One of the next large steps in evolving the Jira Cloud architecture to achieve much greater performance, scale, reliability, and developer velocity is to decompose the Jira Monolith into multiple micro-services with their own responsibilities.

The Issue Service

The Issue Service is the nexus of business logic around viewing and updating issues. It is built using key-value storage that models Issue data in a document format, with the design goal of supporting one billion Jira issues per site. The development of the Issue Service has three main phases:

  • Phase 1: The service acts as an eventually consistent cache of Issue data for fast retrieval.
  • Phase 2: Issue data is written to both the Issue Service and the Jira Monolith. Issue data is read from Jira Issue Service in most cases, but some cases will still read from Jira Monolith (e.g. site-level exports, permission checking, JQL search).
  • Phase 3: Issue data is written only to the Issue Service. Issue data is read only from the Issue Service, or from another service that builds a view of Issue data from updates coming from the Issue Service (e.g. the Search Service that will index Issue data into an Elastic Search cluster).
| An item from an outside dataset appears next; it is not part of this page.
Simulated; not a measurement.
{"series": "On fluorides and fluorinated surfaces, a metal atom takes 3 Cl in exchange for the surface's halide", "what_changes": "the surface", "about": "These values are gathered from the members' own records, and the series may have further members that aren't given here. A pair of members is compared in the methods that have both. The methods disagree on it if two put it in opposite orders, each by more than any stated margin, and it's otherwise too close to tell if one is within that margin. Signs are counted likewise. A percentage is null where the mean size is within the margin. Agreement between methods doesn't show that they're right.", "quantities": [{"quantity": "the energy to take up the last ligand from its acid, in eV", "methods_and_checks": ["A model of a step in thermal atomic layer etching. Materials and reagents are varied systematically, so this pair needn't be a known or workable etch. Each value is the energy of its equation's right side less the left, so a large positive one is a very unfavourable step. What isn't in square brackets is a gas. Each gas is the one written molecule, though some would condense or form dimers, as those of Al and Ga do strongly. Plane-wave PAW DFT, with no zero-point terms. Learned potentials proposed the structures, r²SCAN+rVV10 converged them, and any other method is a single point on those. RPBE has no dispersion term, so can put a state that dispersion binds, as it does a large adsorbed molecule, far too high. This sort missed our check against the temperatures at which chlorosilanes and TiCl₄ begin to etch fluoride powders, which tests only an order. Over 17 cases, the energy of an atom's whole removal from one flat face in r²SCAN+rVV10 put 28 of 38 like pairs (74%) in the measured order, where the mark was 75% and chance gives 50%. Those cases rest on seven slabs, and no other ligand or sort of surface was tested. With two or more ligands on the atom, one search alone can miss a far lower form. On matching slabs of Hf and Zr compounds, its summed uptakes agreed within about 0.2 eV for one ligand, but with more they differed by 0.6 to 1.5 eV in 10 of 38 pairs. With a deeper search on both, 10 of 64 pairs still differed by 0.5 to 3.0 eV."], "members": [{"member": "AlN(0001), with three F for every four top Al atoms", "note": "[Al with 2 Cl] + HCl → [Al with 3 Cl] + HF. With 2 Cl, 4 of the surface's own F have gone to new sites on other atoms, and that state's energy includes this. With 3 Cl, 1 of the surface's own F has gone to a new site on other atoms, and that state's energy includes this. Its own record lists a doubt.", "r²SCAN+rVV10": 0.05, "HSE06-D3(BJ)": -0.17, "rev-vdW-DF2": 0.02, "RPBE": 0.17, "ωB97M-V": -0.02}, {"member": "GaF₃(01-12) at its fivefold site", "note": "[Ga with 2 Cl] + HCl → [Ga with 3 Cl] + HF. With 3 Cl, the Ga atom has moved 3.3 Å from its site, and is already partly removed. By a learned potential, the surface with 3 Cl on its Ga atom and 3 F fewer is metastable by about 1.3 eV.", "r²SCAN+rVV10": 0.74, "HSE06-D3(BJ)": 0.48, "rev-vdW-DF2": 0.43, "RPBE": -0.14, "ωB97M-V": 0.68}, {"member": "GaF₃(01-12) at its sixfold site", "note": "[Ga with 2 Cl] + HCl → [Ga with 3 Cl] + HF. By a learned potential, the surface with 3 Cl on its Ga atom and 3 F fewer is metastable by about 0.8 eV.", "r²SCAN+rVV10": 0.62, "HSE06-D3(BJ)": 0.45, "rev-vdW-DF2": 0.5, "RPBE": 0.66, "ωB97M-V": 0.56}, {"member": "GaF₃(01-12) with one added GaF₃ unit", "note": "[Ga with 2 Cl] + HCl → [Ga with 3 Cl] + HF.", "r²SCAN+rVV10": -0.01, "HSE06-D3(BJ)": -0.17, "rev-vdW-DF2": -0.1, "RPBE": 0.0, "ωB97M-V": -0.04}, {"member": "GaN(0001), with three F for every four top Ga atoms", "note": "[Ga with 2 Cl] + HCl → [Ga with 3 Cl] + HF. With 2 Cl, a ligand is mainly bonded to a neighbouring Ga atom. With 3 Cl, a ligand is mainly bonded to a neighbouring Ga atom. Its own record lists a doubt.", "r²SCAN+rVV10": -0.32, "HSE06-D3(BJ)": -0.53, "rev-vdW-DF2": -0.35, "RPBE": -0.18, "ωB97M-V": -0.36}, {"member": "HfF₄(100)", "note": "[Hf with 2 Cl] + HCl → [Hf with 3 Cl] + HF. By a learned potential, the surface with 3 Cl on its Hf atom and 3 F fewer is metastable by about 0.2 eV.", "r²SCAN+rVV10": 0.6, "HSE06-D3(BJ)": 0.49, "rev-vdW-DF2": 0.59, "RPBE": 0.8, "ωB97M-V": 0.58}, {"member": "HfF₄(100) with one added HfF₄ unit", "note": "[Hf with 2 Cl] + HCl → [Hf with 3 Cl] + HF. With 2 Cl, 1 of the surface's own F has gone to a new site on other atoms, and that state's energy includes this.", "r²SCAN+rVV10": 0.31, "HSE06-D3(BJ)": 0.02, "rev-vdW-DF2": 0.15, "RPBE": -0.18, "ωB97M-V": 0.32}, {"member": "InF₃(01-12)", "note": "[In with 2 Cl] + HCl → [In with 3 Cl] + HF. By a learned potential, the surface with 3 Cl on its In atom and 3 F fewer is metastable by about 0.4 eV.", "r²SCAN+rVV10": 0.1, "HSE06-D3(BJ)": -0.03, "rev-vdW-DF2": 0.05, "RPBE": 0.27, "ωB97M-V": 0.05}, {"member": "LaF₃(0001)", "note": "[La with 2 Cl] + HCl → [La with 3 Cl] + HF.", "r²SCAN+rVV10": -0.12, "HSE06-D3(BJ)": -0.27, "rev-vdW-DF2": -0.07, "RPBE": 0.1, "ωB97M-V": -0.18}, {"member": "ScF₃(100) at its fivefold site", "note": "[Sc with 2 Cl] + HCl → [Sc with 3 Cl] + HF. By a learned potential, the surface with 3 Cl on its Sc atom and 3 F fewer is metastable by about 0.5 eV. Its own record lists a doubt.", "r²SCAN+rVV10": 0.3, "HSE06-D3(BJ)": 0.33, "rev-vdW-DF2": 0.45, "RPBE": 0.83, "ωB97M-V": 0.3}, {"member": "ScF₃(100) at its sixfold site", "note": "[Sc with 2 Cl] + HCl → [Sc with 3 Cl] + HF. By a learned potential, the surface with 3 Cl on its Sc atom and 3 F fewer is metastable by about 0.4 eV. Its own record lists a doubt.", "r²SCAN+rVV10": 0.6, "HSE06-D3(BJ)": 0.51, "rev-vdW-DF2": 0.63, "RPBE": 0.86, "ωB97M-V": 0.65}, {"member": "SnF₄(001)", "note": "[Sn with 2 Cl] + HCl → [Sn with 3 Cl] + HF. By a learned potential, the surface with 3 Cl on its Sn atom and 3 F fewer is metastable by about 0.8 eV.", "r²SCAN+rVV10": 0.46, "HSE06-D3(BJ)": 0.31, "rev-vdW-DF2": 0.35, "RPBE": 0.45, "ωB97M-V": 0.48}, {"member": "YF₃(010)", "note": "[Y with 2 Cl] + HCl → [Y with 3 Cl] + HF. With 2 Cl, a ligand is mainly bonded to a neighbouring Y atom. With 3 Cl, a ligand is mainly bonded to a neighbouring Y atom.", "r²SCAN+rVV10": 0.15, "HSE06-D3(BJ)": 0.03, "rev-vdW-DF2": 0.19, "RPBE": 0.37, "ωB97M-V": 0.1}, {"member": "amorphous AlF₃", "note": "[Al with 2 Cl] + HCl → [Al with 3 Cl] + HF. By a learned potential, the surface with 3 Cl on its Al atom and 3 F fewer is metastable by about 0.4 eV. Its own record lists a doubt.", "r²SCAN+rVV10": 0.91, "HSE06-D3(BJ)": 0.74, "rev-vdW-DF2": 0.86, "RPBE": 0.98, "ωB97M-V": 0.86}, {"member": "amorphous AlOF", "note": "[Al with 2 Cl] + HCl → [Al with 3 Cl] + HF. It starts from a rebuilt surface, 0.16 eV below the prepared one in r²SCAN+rVV10, in which the Al atom has 4 F and 2 O as neighbours. With 3 Cl, a ligand is mainly bonded to a neighbouring Al atom. By a learned potential, the surface with 3 Cl on its Al atom and 3 F fewer is metastable by about 0.4 eV. Its own record lists a doubt.", "r²SCAN+rVV10": 0.82, "HSE06-D3(BJ)": 0.62, "rev-vdW-DF2": 0.79, "RPBE": 1.02, "ωB97M-V": 0.75}, {"member": "amorphous Al₂O₃ with 7.2 F per nm²", "note": "[Al with 2 Cl] + HCl → [Al with 3 Cl] + HF. With 3 Cl, 1 of the surface's own O has changed site. That state's energy includes this, on which the methods can differ much. With 3 Cl, the Al atom has moved 2.5 Å from its site, and is already partly removed. By DFT, the surface with 3 Cl on its Al atom and 3 F fewer is metastable by about 0.9 eV. The whole face can rebuild to a lower form. Its own record lists a doubt.", "r²SCAN+rVV10": 1.22, "HSE06-D3(BJ)": 1.11, "rev-vdW-DF2": 1.15, "RPBE": 1.18, "ωB97M-V": 1.11}, {"member": "amorphous GaF₃", "note": "[Ga with 2 Cl] + HCl → [Ga with 3 Cl] + HF. Its own record lists a doubt.", "r²SCAN+rVV10": 0.05, "HSE06-D3(BJ)": 0.0, "rev-vdW-DF2": 0.04, "RPBE": 0.3, "ωB97M-V": 0.05}, {"member": "amorphous HfF₄", "note": "[Hf with 2 Cl] + HCl → [Hf with 3 Cl] + HF. Its own record lists a doubt.", "r²SCAN+rVV10": 0.43, "HSE06-D3(BJ)": 0.31, "rev-vdW-DF2": 0.41, "RPBE": 0.53, "ωB97M-V": 0.43}, {"member": "amorphous HfOF₂", "note": "[Hf with 2 Cl] + HCl → [Hf with 3 Cl] + HF. With 2 Cl, the Hf atom has moved 2.1 Å from its site, and is already partly removed. With 3 Cl, the Hf atom has moved 2.2 Å from its site, and is already partly removed. Its own record lists a doubt.", "r²SCAN+rVV10": 0.31, "HSE06-D3(BJ)": 0.2, "rev-vdW-DF2": 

0.1116], ["Ga", 0.6667, 0.8333, 0.1116], ["Ga", 0.5, 0.0, 0.1116], ["Ga", 0.6667, 0.3333, 0.1116], ["Ga", 0.8333, 0.6667, 0.1116], ["Ga", 0.8333, 0.1667, 0.1116], ["N", 0.1667, 0.6667, 0.1253], ["N", 0.3333, 1.0, 0.1253], ["N", 0.1667, 0.1667, 0.1253], ["N", 0.3333, 0.5, 0.1253], ["N", 0.5, 0.8333, 0.1253], ["N", 0.5, 0.3333, 0.1253], ["N", 0.6667, 0.6667, 0.1253], ["N", 0.8333, 1.0, 0.1253], ["N", 0.6667, 0.1667, 0.1253], ["N", 0.8333, 0.5, 0.1253], ["N", 0.0, 0.8333, 0.1253], ["N", 1.0, 0.3333, 0.1253], ["Ga", 0.1667, 0.6667, 0.1674], ["Ga", 0.3333, 1.0, 0.1674], ["Ga", 0.1667, 0.1667, 0.1674], ["Ga", 0.3333, 0.5, 0.1674], ["Ga", 0.5, 0.8333, 0.1674], ["Ga", 0.5, 0.3333, 0.1674], ["Ga", 0.6667, 0.6667, 0.1674], ["Ga", 0.8333, 1.0, 0.1674], ["Ga", 0.6667, 0.1667, 0.1674], ["Ga", 0.8333, 0.5, 0.1674], ["Ga", 0.0, 0.8333, 0.1674], ["Ga", 1.0, 0.3333, 0.1674], ["N", 0.0, 0.5, 0.1811], ["N", 0.1667, 0.8333, 0.1811], ["N", 0.0, 0.0, 0.1811], ["N", 0.1667, 0.3333, 0.1811], ["N", 0.3333, 0.6667, 0.1811], ["N", 0.3333, 0.1667, 0.1811], ["N", 0.5, 0.5, 0.1811], ["N", 0.6667, 0.8333, 0.1811], ["N", 0.5, 0.0, 0.1811], ["N", 0.6667, 0.3333, 0.1811], ["N", 0.8333, 0.6667, 0.1811], ["N", 0.8333, 0.1667, 0.1811], ["Ga", 0.0, 0.5, 0.2232], ["Ga", 0.1667, 0.8333, 0.2232], ["Ga", 0.0, 0.0, 0.2232], ["Ga", 0.1667, 0.3333, 0.2232], ["Ga", 0.3333, 0.6667, 0.2232], ["Ga", 0.3333, 0.1667, 0.2232], ["Ga", 0.5, 0.5, 0.2232], ["Ga", 0.6667, 0.8333, 0.2232], ["Ga", 0.5, 0.0, 0.2232], ["Ga", 0.6667, 0.3333, 0.2232], ["Ga", 0.8333, 0.6667, 0.2232], ["Ga", 0.8333, 0.1667, 0.2232], ["N", 0.1667, 0.6667, 0.2369], ["N", 0.3333, 1.0, 0.2369], ["N", 0.1667,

The following is a simplified version of how the Issue Service works in phase 1. The flow is like this:

  • A user loads a Jira Issue.
  • The Jira Monolith will make a request to the Issue Service to get the issue data.
  • The Issue Service will get the issue data from Memcached and return the data back to the Jira Monolith.
  • In case the issue data is not available in Memcached (cache miss), the Issue Service will call back to the Jira Monolith to get the data, put the data into Memcached, and then return back to the Jira Monolith. The callback is required because the Jira Monolith is still the source of truth for Issue data in phase 1. The callback will be no longer required in later phases.

By completing the work for Phase 1 of the Issue Service, we have been able to validate our planned data model & access patterns for this Issue data and get real production data about the performance improvements that we can achieve.

Why migrate to Protobuf?

The Issue data was passed between Jira, the Issue Service, and Memcached via JSON format. We knew that JSON is not efficient in performance or data size, and we wanted to improve that.

In selecting an alternative to standard JSON, there were a number of more efficient serialization formats that we could choose from. There was already an internal benchmark that had compared multiple different Java marshalling frameworks like Protobuf, Thrift, Kryo, Avro, etc. The benchmark found that Protobuf performed very well across all aspects, like un-marshalling performance, marshalling performance, data size, and data schema change. As a result of this testing, Atlassian has been using Protobuf as the default choice for binary serialization of data, and so the Issue Service team decided that Protobuf would be our serialization format of choice.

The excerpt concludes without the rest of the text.